Approximate Nearest Neighbor Search with Window Filters
This addresses a practical bottleneck in semantic search systems where users need to filter results by metadata like timestamps or costs, though it appears to be an incremental improvement over existing ANN methods.
The paper tackles the problem of approximate nearest neighbor search with numeric label filters (window search), which is relevant for semantic search applications like timestamp-filtered image/document search. They propose a modular tree-based framework that transforms traditional ANN indexes into window search structures, achieving up to 75× speedup over existing solutions while maintaining recall.

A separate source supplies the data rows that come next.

First-principles data

Within HSE, Mg2Hg4S2TeSe3 [Cm, no. 8] is found to have a calculated band gap of 0.47 eV.
Within HSE, Zr3Ir2RhAl3 [P-62m, no. 189] is found to have a calculated band gap of 0.00 eV.
Within r²SCAN, the (11-20) surface of Ga3Al2P4Sb [R3m] (5.9 Å film) is found to have a calculated band gap of 0.44 eV.
When bulk Al2O3 (sapphire, R-3c) is measured, the band gap is 8.86 eV (perpendicular orientation). Within HSEsol, the (010) facet of aluminum oxide (Al2O3) [C2/c, no. 15] (t_film = 5.7 Å) is found to have a calculated band gap of 5.06 eV.
BaIn4Ge2 (001) [P4_2/mnm, no. 136] (t_film = 11.2 Å) was studied in HSE, where its calculated band gap equals 0.00 eV.
Within HSE, TaCoNiAl (110) [F-43m, no. 216] (t_film = 6.3 Å) is found to have a calculated band gap of 0.00 eV.
Th2NBiO (100) [I-4m2, no. 119] (t_film = 4.1 Å) was studied in r²SCAN, where its calculated band gap equals 0.53 eV.
Within HSE06+D3, AgSeSTaO7 [Ama2, no. 40] is found to have a calculated band gap of 3.88 eV.
Within DFT-LDA, Ta2Co2Al [P4/mbm] is found to have a calculated band gap of 0.00 eV.
Within HSE, Ba4PdCuZn2 (11-20) [P-6m2, no. 187] (t_film = 4.5 Å) is found to have a calculated band gap of 0.00 eV.
Within HSE, HfZrCTe [P-3m1, no. 164] is found to have a calculated band gap of 0.00 eV.
ordered Mg0.5Cd0.5O (100) [Pmmn, no. 59] (t_film = 9.4 Å) was studied in HISS, where its calculated band gap equals 2.32 eV.
Within GGA-PBEsol, Y3PdAl3Si2 [P-62m, no. 189] is found to have a calculated band gap of 0.00 eV.
In the lab, bulk TiO2 (anatase, I41/amd) shows a band gap of 3.2 eV (bulk value). The (101) surface of anatase TiO2 [I41/amd] (3.5 Å film) was studied in HSE12s, where its calculated band gap equals 5.20 eV.
Within GGA-PBEsol, YHfSb [P4/nmm, no. 129] is found to have a calculated band gap of 0.00 eV.
LuCuAl (10-10) [P-62m, no. 189] (t_film = 18.1 Å) was studied in HSE, where its calculated band gap equals 0.00 eV.
Measurements on bulk ThC (Fm-3m) find a band gap of 0 eV (a metal, no gap). Within HSE, NaCl-type thorium monocarbide (001) (t_film = 10.6 Å) is found to have a calculated band gap of 0.00 eV.
Within HSE, CaZrIr2 (110) [P4/mmm, no. 123] (t_film = 6.8 Å) is found to have a calculated band gap of 0.00 eV.
Within HSE, a (101) film of MoSi2 (about 12 Å thick, with Al for the outermost Si) is found to have a calculated band gap of 0.00 eV.
Zn2HgS3 [P1, no. 1] was studied in DD-r2SCANH, where its calculated band gap equals 1.86 eV.
The (110) surface of Ti3RhZn2 [P4mm] (6.6 Å film) was studied in BLYP, where its calculated band gap equals 0.00 eV.
Within HSE, HfSiC2 (010) [Pmc2_1, no. 26] (t_film = 12.4 Å) is found to have a calculated band gap of 0.95 eV.
ZrNbSb [Pnma] was studied in HSEsol, where its calculated band gap equals 0.00 eV.
Within r²SCAN, ullmannite-type IrSbSe (001) (t_film = 6.2 Å) is found to have a calculated band gap of 0.48 eV.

According to DFT-HSE06, monoclinic MoO6U (P21/c) has a computed smallest direct gap of 4.23 eV and a computed SOC-corrected band gap of 3.90 eV. At the r²SCAN+U level, BaTi2O5 (Pnma) shows a modulus of elasticity in shear of 56 GPa and a Young's modulus of 144 GPa. Measurements on GaLiS2 (Pna21) find a density of 2.94 g/cm³ (calculated X-ray density). At the r²SCAN+rVV10 level, orthorhombic GaLiS2 shows a density of 2.95 g/cm3, an energy relative to competing phases of -97 meV per atom and a cohesion energy of 3.89 eV per atom. At the DFT-r2SCAN level, eta-carbide CCo2W4 shows a mean atomic volume of 12.7 Å3/atom. At the DFT-r2SCAN level, orthorhombic GeS2Sc4 (Cmcm) shows a Wulff shape elongation of 1.1, a flatness of the equilibrium crystal habit of 1.03, a proportion of the equilibrium particle surface occupied by the dominant facet type of 49 %, a weighted surface energy γ̄ (Wulff shape) of 1.02 J m-2, an energy of formation for a particle 5 nanometres in size of -1.373 eV per atom and a Wulff crystal sphericity of 0.91. According to DFT-r2SCAN, the (10-1) surface of monoclinic C7Nb10 (C2/m) has an electron work function of 3.85 eV. At the DFT-r2SCAN level, orthorhombic O3Sn2Sr (Pcca) shows a mean atomic volume of 23.7 Å3/atom. At the DFT-r2SCAN level, ZnAlAsSe (R3m) shows a mean atomic volume of 22.8 Å3/atom. According to DFT-r2SCAN, hexagonal B16Sc7Ti (P6/mmm) has a magnetic moment of 0.00 μB/atom. According to r²SCAN+rVV10, orthorhombic CuNi2Ti (Pmmn) has a modulus of elasticity in shear of 75 GPa and a Young's modulus of 199 GPa. According to the study of doping limits (r²SCAN+rVV10, against HSE06's band edges), cubic IrSbTe (P213) has an EC − EF at the n-type doping limit of -0.24 eV and a p-type Fermi-level pinning energy above the valence-band maximum of 0.20 eV. According to DFT-r2SCAN, hexagonal HfSc (P-6m2) has a density of 8.00 g/cm3, an energy relative to competing phases of 39 meV per atom, a cohesion energy of 5.16 eV per atom and a DOS at EF of 1.12 per eV per atom. According to revTPSS, miassite (Rh17S15) has an E_f of -0.36 eV per atom. At the DFT-r2SCAN level, orthorhombic LiN2V (Pna21) shows a mean atomic volume of 11.2 Å3/atom. According to DFT-r2SCAN, TaW4 (R-3m) (slab: large) has an Ead of F using r²SCAN of -1.641 eV. According to DFT-r2SCAN, orthorhombic Cu6PbSn (Pmm2) has a density of 10.01 g/cm3, an energy relative to competing phases of 115 meV per atom, a cohesion energy of 3.57 eV per atom and a DOS at EF of 0.25 per eV per atom.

Computed values

KTaO₃ (Pnma, no. 62), at 3 GPa by HSE06 => calculated smallest direct gap 3.428 eV, hole mass (harmonic mean over directions) 1.715 m_e [experimental value: KTaO3 (Pm-3m) at ambient pressure: smallest direct gap 4.35 eV (single crystal, spectroscopic ellipsometry)]
Au₂GaAsSe₄ (I4̄, no. 82) by PBEsol => calculated smallest direct gap 0.739 eV
C₄H₁₂I₄N₂ (P1̄, no. 2), at 8 GPa by DD-RSH-CAM => calculated smallest direct gap 2.842 eV
Li₄Hf₂Se₅S (Pm, no. 6) by HSEsol => calculated smallest direct gap 1.583 eV, median energy of the optical transitions 5.703 eV
C₂Br₃N (P2₁/c, no. 14), at 1.5 GPa by r2SCAN+rVV10+SOC => calculated smallest direct gap 3.342 eV
LaAlGa₂O₆ (R3̄, no. 148) by HSE06 => calculated smallest direct gap 5.650 eV, hole mass (harmonic mean over directions) 1.551 m_e
CaHfN₂ (I4₁/amd, no. 141), fixed CaTiN₂ cell by HSE12s => calculated smallest direct gap 0.732 eV
CsAlAsH (P3m1, no. 156), under biaxial strain of +2.4% in the (0001) plane, other dimensions fixed by GW (G₀W₀@PBE) => calculated smallest direct gap 2.355 eV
Compound & Space group & Functional & Root mean square Fermi velocity [10⁵ m/s] & Plasma frequency ω_p along a [eV] & Intraband plasma frequency for b-axis polarisation [eV] & ħω_p,c [eV] \\
\hline
FeIr3 & Pm-3m, cubic & r²SCAN & 3.77 & 5.08 & 5.08 & 5.08 \\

Computed values

formula	symmetry	functional	magnetic moment [μ_B/atom]
CrTaF₆	Fm3̄m	vdW-DF-cx	0.57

DFT results

According to transition-state theory on optB88-vdW//r2SCAN+rVV10 (no better than guessing on published processes), the initial uptake of HfCl4 after the inhibitor pyridine (100 Pa; a layer with a one-molecule gap in each cell wherever it stays) on bare Cu(111) versus methylated amorphous SiO2 (a model of SiOCH), with 2.8 Si-CH3 and 1.4 OH per nm² (precursor at 10 Pa) (remark: r2SCAN+rVV10 missed its lab check on sticking probabilities; first steps on ideal surfaces, not a film's selectivity; one patch of a glass that a learned potential made; the limits are for a further step that takes 1 s or no time; the slab may have a lower form; this approach missed its lab check on selectivity; uptake on Cu(111) is rough) has a lower bound on the base-10 logarithm of the uptake rate on Cu(111) relative to SiOCH at 150 °C of -8.0, a lower bound on the base-10 logarithm of the uptake rate on Cu(111) relative to SiOCH at 250 °C of -9.0, a lower bound on the base-10 logarithm of the uptake rate on Cu(111) relative to SiOCH at 350 °C of -9.5, an upper limit of log10 of the uptake rate on Cu(111) over that on SiOCH at 150 °C of 0.1, an upper limit of log10 of the uptake rate on Cu(111) over that on SiOCH at 250 °C of 0.5 and an upper limit of log10 of the uptake rate on Cu(111) over that on SiOCH at 350 °C of 1.0.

We define and investigate the problem of $\textit{c-approximate window search}$: approximate nearest neighbor search where each point in the dataset has a numeric label, and the goal is to find nearest neighbors to queries within arbitrary label ranges. Many semantic search problems, such as image and document search with timestamp filters, or product search with cost filters, are natural examples of this problem. We propose and theoretically analyze a modular tree-based framework for transforming an index that solves the traditional c-approximate nearest neighbor problem into a data structure that solves window search. On standard nearest neighbor benchmark datasets equipped with random label values, adversarially constructed embeddings, and image search embeddings with real timestamps, we obtain up to a $75\times$ speedup over existing solutions at the same level of recall.